Stretching Cash When It’s Tight

It is often said that “cash is king” in the corporate world, since it’s the lifeblood of any organization. Without cash, an enterprise will soon perish, as it can’t pay its critical suppliers, its employees, or meet its government remittance obligations. In small organizations, this phrase is especially true, since cash is often in short supply. When cash is tight, what can be done to preserve it for as long as possible? Fortunately, there are several strategies that be used to alleviate a short-term cash crunch.

Are you paying too quickly?

You can start with your payables policy. Perhaps you currently pay your vendor bills soon after they are received. Instead, you could take advantage of the payment terms most vendors offer. In many cases, the default terms are “net 30”, meaning that the balance is expected to be paid within 30 days of the invoice date. Taking advantage of a vendor’s payment terms allows you to free up cash so you can make your critical payments (government, payroll, essential vendors) today.

Are you getting paid on time?

Reviewing your accounts receivable is also a good idea. If you make sales on credit (as opposed to receiving payment immediately at the time of sale), you most likely have cash out there in the world that hasn’t crossed your front door yet. Review your accounts receivable records to see if there are any accounts that are older than your standard payment terms and contact that customer to ask for payment. Ideally, this should be done at least once a month, but being busy running the day-to-day of your organization, this task understandably may fall by the wayside (it can also feel awkward to ask for money, especially if it’s a long-time and likeable customer). If you often find yourself in a cash crunch, you could consider tightening your payment terms (i.e. changing from “net 30” to “net 15”) so that customers pay their bills sooner.

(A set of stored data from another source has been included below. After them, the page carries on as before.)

1. Si-I, O-Al pair (O_i–Al_Si), most stable geometry for each charge state: DFT (r2SCAN) (remark: one charge would lose its carrier to a band) (+1/-1) thermodynamic transition level above the valence band edge -0.02 eV, pressure derivative of the (+1/-1) level position above the valence-band maximum 23 meV/GPa, pressure coefficient of EC − ε(+1/-1) -40 meV/GPa
2. ordered Hf0.5Zr0.5O2 (Cmmm, No. 65), Au-for-Hf substitution (Au_Hf): G₀W₀@r²SCAN + r²SCAN relaxation energies (remark: spin-orbit coupling matters here, and is left out; less sure for a partly filled d or f shell; the host's gap may be too narrow; not converged with the cell's size; not checked against measurements) (-1/-2) thermodynamic transition level above the valence band edge 2.79 eV, (-2/-3) thermodynamic transition level above the valence band edge 3.29 eV
3. anatase TiO2 (I41/amd), Ba on Ti's site: DD-RSH-CAM (0/-2) thermodynamic transition level above the valence band edge 2.70 eV, (0/-2) thermodynamic transition level below the conduction band edge 1.96 eV
4. wurtzite AlN (P6_3mc, No. 186), Li-for-Al substitution (Li_Al), most stable geometry for each charge state: DFT (r2SCAN) (remark: not checked against measurements) (0/-1) thermodynamic transition level above the valence band edge 0.66 eV, pressure derivative of the (0/-1) level position above the valence-band maximum -4 meV/GPa, pressure coefficient of EC − ε(0/-1) 46 meV/GPa
5. wurtzite GaN, Mo interstitial (Mo_i), spin magnetic moments of 0 and 1 μB in charge states +4 and +3, respectively, metastable in charge state +3: hybrid DFT (HSE06) (+4/+3) thermodynamic transition level above the valence band edge 1.03 eV, (+4/+3) thermodynamic transition level below the conduction band edge 2.19 eV
6. free-standing 2H-MoSe2 monolayer with Cu at the Se site: r²SCAN+rVV10 (remark: such values missed their lab check) (+1/0) thermodynamic transition level above the valence band edge 0.38 eV, (+1/0) thermodynamic transition level below the conduction band edge 1.19 eV, charge-state transition energy E(+1/0) on the absolute vacuum scale -5.20 eV, (0/-1) thermodynamic transition level above the valence band edge 1.24 eV, (0/-1) thermodynamic transition level below the conduction band edge 0.33 eV, charge-state transition energy E(0/-1) on the absolute vacuum scale -4.34 eV
7. β-SiC, Pd-for-C substitution (Pd_C): r²SCAN with HSE06 band edges (remark: less sure for a partly filled d or f shell) (+2/+1) thermodynamic transition level above the valence band edge 1.75 eV, (+2/+1) thermodynamic transition level below the conduction band edge 0.47 eV, (+1/0) thermodynamic transition level above the valence band edge 2.11 eV, (+1/0) thermodynamic transition level below the conduction band edge 0.12 eV
8. an adatom of O on free-standing monolayer 1T-SnSe2: r²SCAN+rVV10 with spin–orbit coupling (remark: the same atoms are lower as another defect; one charge is never the lowest in HSE06 (negative U); such values missed their lab check) (+2/+1) thermodynamic transition level above the valence band edge -0.37 eV, (+2/+1) thermodynamic transition level below the conduction band edge 1.45 eV, charge-state transition energy E(+2/+1) on the absolute vacuum scale -6.66 eV, (+1/0) thermodynamic transition level above the valence band edge -0.19 eV, (+1/0) thermodynamic transition level below the conduction band edge 1.27 eV, charge-state transition energy E(+1/0) on the absolute vacuum scale -6.49 eV
9. β-Si3N4, Zr-for-Si substitution (Zr_Si), μ_tot(q = 0) = 0 μB, μ_tot(q = -1) = 1 μB: hybrid DFT (HSE06) (0/-1) thermodynamic transition level above the valence band edge 4.47 eV, (0/-1) thermodynamic transition level below the conduction band edge 1.30 eV
10. α-Al2O3 (R-3c), P on Al's site, net spin 1 μB at charge -3 and 0 μB at charge -4: DFT (r2SCAN) (remark: one charge is never the lowest (negative U); an unsure charge correction; this method missed its lab check) (-3/-4) thermodynamic transition level above the valence band edge 6.39 eV, (-3/-4) thermodynamic transition level below the conduction band edge 0.76 eV
11. single Cl vacancy in a freestanding BiOCl monolayer: hybrid DFT (HSE06) (remark: one charge is never the lowest in HSE06 (negative U); such values missed their lab check) (+1/0) thermodynamic transition level above the valence band edge 3.56 eV, (+1/0) thermodynamic transition level below the conduction band edge 0.21 eV, charge-state transition energy E(+1/0) on the absolute vacuum scale -4.61 eV, (0/-1) thermodynamic transition level above the valence band edge 3.19 eV, (0/-1) thermodynamic transition level below the conduction band edge 0.58 eV, charge-state transition energy E(0/-1) on the absolute vacuum scale -4.99 eV
12. B-Ta2O5 (C2/c), interstitial Al: r²SCAN with HSE06 band edges + a polaron self-interaction correction (remark: a lower state may be missing; the host's gap is unsure) (+3/+2) thermodynamic transition level above the valence band edge 4.04 eV, (+3/+2) thermodynamic transition level below the conduction band edge 0.71 eV
13. c-BN, Ti interstitial (Ti_i): r²SCAN with HSE06 band edges (remark: a lower state may be missing; not converged with the cell's size; less sure for a partly filled d or f shell; the host's gap may be too narrow) (0/-1) thermodynamic transition level above the valence band edge 5.32 eV, (0/-1) thermodynamic transition level below the conduction band edge 0.47 eV
14. alpha-quartz SiO2 (P3221), Mg on Si's site next to interstitial H, net spin 1 μB at charge -2 and 0 μB at charge -3: HISS (remark: one charge is never the lowest (negative U); the pair isn't bound at some charges; an unsure charge correction; this method missed its lab check) (-2/-3) thermodynamic transition level above the valence band edge 7.05 eV, (-2/-3) thermodynamic transition level below the conduction band edge 1.92 eV
15. InGaZnO4 (P2/m), vacancy of Ga next to interstitial H, with its cations ordered, net spin 1 μB at charge +1 and 0 μB at charge 0: hybrid DFT (HSE06) (remark: one charge is never the lowest (negative U)) (+1/0) thermodynamic transition level above the valence band edge 1.43 eV, (+1/0) thermodynamic transition level below the conduction band edge 1.59 eV
16. Ba on Mo's site in free-standing monolayer 2H-MoS2: r²SCAN+rVV10 with spin–orbit coupling (remark: the same atoms are lower as another defect; such values missed their lab check) (+1/0) thermodynamic transition level above the valence band edge 0.07 eV, (+1/0) thermodynamic transition level below the conduction band edge 1.66 eV, charge-state transition energy E(+1/0) on the absolute vacuum scale -6.06 eV, (0/-1) thermodynamic transition level above the valence band edge 1.02 eV, (0/-1) thermodynamic transition level below the conduction band edge 0.71 eV, charge-state transition energy E(0/-1) on the absolute vacuum scale -5.10 eV
17. freestanding WSi2N4 monolayer with one inner N atom replaced by O: dielectric-dependent range-separated hybrid r²SCAN (remark: such values missed their lab check) (+1/-1) thermodynamic transition level above the valence band edge 2.22 eV, (+1/-1) thermodynamic transition level below the conduction band edge 1.04 eV, charge-state transition energy E(+1/-1) on the absolute vacuum scale -3.57 eV
18. Nb on W's site beside N on Se's site in free-standing monolayer 2H-WSe2: hybrid DFT (HSE06) (remark: such values missed their lab check) (0/-1) thermodynamic transition level above the valence band edge 0.77 eV, (0/-1) thermodynamic transition level below the conduction band edge 1.30 eV, charge-state transition energy E(0/-1) on the absolute vacuum scale -4.70 eV, (-1/-2) thermodynamic transition level above the valence band edge 1.79 eV, (-1/-2) thermodynamic transition level below the conduction band edge 0.29 eV, charge-state transition energy E(-1/-2) on the absolute vacuum scale -3.69 eV
19. monoclinic HfO2, Ta-for-Hf substitution (Ta_Hf): DD-RSH-CAM (remark: spin-orbit coupling matters here, and is left out; less sure for a partly filled d or f shell; this method missed its lab check) (+1/0) thermodynamic transition level above the valence band edge 5.21 eV, (+1/0) thermodynamic transition level below the conduction band edge 1.57 eV, (0/-1) thermodynamic transition level above the valence band edge 5.85 eV, (0/-1) thermodynamic transition level below the conduction band edge 0.93 eV
20. diamond (C), Ge–vacancy pair (Vac_C–Ge_C), μ_tot(q = -1) = 1 μB, μ_tot(q = -2) = 0 μB: DD-r²SCAN (-1/-2) thermodynamic transition level above the valence band edge 2.87 eV, (-1/-2) thermodynamic transition level below the conduction band edge 2.72 eV
21. zinc-blende InP, Au-for-In substitution (Au_In): hybrid DFT (HSE06) (remark: spin-orbit coupling matters here, and is left out; may be too deep; less sure for a partly filled d or f shell) (0/-1) thermodynamic transition level above the valence band edge 0.46 eV, (0/-1) thermodynamic transition level below the conduction band edge 0.95 eV, (-1/-2) thermodynamic transition level above the valence band edge 0.88 eV, (-1/-2) thermodynamic transition level below the conduction band edge 0.54 eV
22. rutile SnO2 (P42/mnm), Nb on Sn's site: r²SCAN with HSE06 band edges + a polaron self-interaction correction (remark: less sure for a partly filled d or f shell; the host's gap may be too narrow; this method missed its lab check) (+1/0) thermodynamic transition level above the valence band edge 2.75 eV, (+1/0) thermodynamic transition level below the conduction band edge 0.10 eV
23. hexagonal La2O3 (P-3m1), Mo on La's site: hybrid DFT (HSE06) (remark: less sure for a partly filled d or f shell; r2SCAN misplaces the host's 4f levels; the host's gap may be too narrow) (+3/+2) thermodynamic transition level above the valence band edge 2.35 eV, (+3/+2) thermodynamic transition level below the conduction band edge 2.93 eV, (+2/+1) thermodynamic transition level above the valence band edge 3.21 eV, (+2/+1) thermodynamic transition level below the conduction band edge 2.07 eV, (+1/-1) thermodynamic transition level above the valence band edge 3.71 eV, (+1/-1) thermodynamic transition level below the conduction band edge 1.56 eV
24. an extra Cu atom in amorphous SiO2, mean over cells' lowest sites: DFT (r2SCAN) (remark: not checked against measurements; a learned potential made the glass) (+2/+1) thermodynamic transition level above the valence band edge 0.27 eV, (+1/-1) thermodynamic transition level above the valence band edge 4.30 eV
25. Al7BN8 (Cm, No. 8), Sb-for-Al substitution (Sb_Al), ordered-alloy cell, site 4b, N coordination number 4, mean interatomic distance to these N atoms 1.90 Å: hybrid DFT (HSE06) (remark: a charge may not be stable; the host's gap may be too narrow) (+2/+1) thermodynamic transition level above the valence band edge 2.76 eV, (+2/+1) thermodynamic transition level below the conduction band edge 2.30 eV, (+1/0) thermodynamic transition level above the valence band edge 2.78 eV, (+1/0) thermodynamic transition level below the conduction band edge 2.27 eV
26. zinc-blende Ge0.5Si0.5, Au-for-Ge substitution (Au_Ge): DD-RSH-CAM (remark: spin-orbit coupling matters here, and is left out; less sure for a partly filled d or f shell; a charge may not be stable) (-1/-2) thermodynamic transition level above the valence band edge 0.95 eV, (-1/-2) thermodynamic transition level below the conduction band edge 0.06 eV
27. ordered Ga0.125Al0.875N (Cm, No. 8), Er-for-Ga substitution (Er_Ga), ordered alloy: DD-RSH-CAM (remark: 4f levels left out) (+1/0) thermodynamic transition level above the valence band edge 0.67 eV, (+1/0) thermodynamic transition level below the conduction band edge 5.31 eV
28. interstitial O in amorphous In-Zn-O with an In/Zn atomic ratio of 1/5, at a site where it rests at charge 0 as a peroxide ion, with O bonded to Zn at 1.96 Å, Zn at 2.01 Å, Zn at 2.17 Å, and O bonded to Zn at 2.05 Å, In at 2.20 Å: hybrid DFT (HSE06) (remark: a learned potential made the glass; not checked against measurements, and a related check on crystals missed; one site in one model) (0/-2) thermodynamic transition level above the valence band edge 1.39 eV
29. a vacancy of W in free-standing monolayer 2H-WTe2: r²SCAN+rVV10 with spin–orbit coupling (remark: such values missed their lab check) (-1/-2) thermodynamic transition level above the valence band edge 1.21 eV, (-1/-2) thermodynamic transition level below the conduction band edge -0.35 eV, charge-state transition energy E(-1/-2) on the absolute vacuum scale -3.38 eV
30. interstitial O in amorphous In-Ga-Zn oxide (In:Ga:Zn = 3:1:1), at a site where it rests at charge 0 as a peroxide ion, with O bonded to In at 2.19 Å, In at 2.25 Å, and O bonded to Zn at 2.05 Å, In at 2.23 Å: hybrid DFT (HSE06) (remark: a learned potential made the glass; not checked against measurements, and a related check on crystals missed; one site in one model; includes a lasting rearrangement of the glass) (0/-2) thermodynamic transition level above the valence band edge 1.57 eV
31. coplanar P_S–V_S defect pair in 2D 2H-WS2 (free-standing monolayer): hybrid DFT (HSE06) (remark: such values missed their lab check) (+1/0) thermodynamic transition level above the valence band edge -0.25 eV, (+1/0) thermodynamic transition level below the conduction band edge 2.61 eV, charge-state transition energy E(+1/0) on the absolute vacuum scale -6.37 eV, (0/-1) thermodynamic transition level above the valence band edge 0.74 eV, (0/-1) thermodynamic transition level below the conduction band edge 1.63 eV, charge-state transition energy E(0/-1) on the absolute vacuum scale -5.38 eV
32. substitutional nitrogen impurity (N_O) in amorphous In-Ga-Zn-O of composition In:Ga:Zn = 4:1:1, O site, original bond lengths 1.98 Å (Ga) and 2.11, 2.23, 2.43 Å (In): DFT (r2SCAN) (remark: a learned potential made the glass; not checked against measurements, and a related check on crystals missed; one site in one model) (+1/-1) thermodynamic transition level above the valence band edge 0.84 eV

Are you forecasting cash flow?

To anticipate your cash needs, it also would help to do a simple cash forecast. Some accounting software packages offer cash flow planners (Quickbooks Online, for example), which help tremendously in giving a good estimate of when you might face a cash shortfall. If you don’t have such software, you can still perform a basic forecast in a spreadsheet (like Microsoft Excel or Google Sheets). You can start with your current cash balance in one cell, and then in chronological order, list your expected cash receipts and disbursements. While it may not be precise (no forecast is), this exercise will give you a good idea about when you may need to take corrective action.

Operating a small business or not-for-profit can be like a 24/7 firefighting operation, and keeping a steady eye on your cash balance may not be at the top of your priorities. Reviewing your accounts payable and receivable policies, as well as doing some basic forecasting, can help you take one worry off your mind.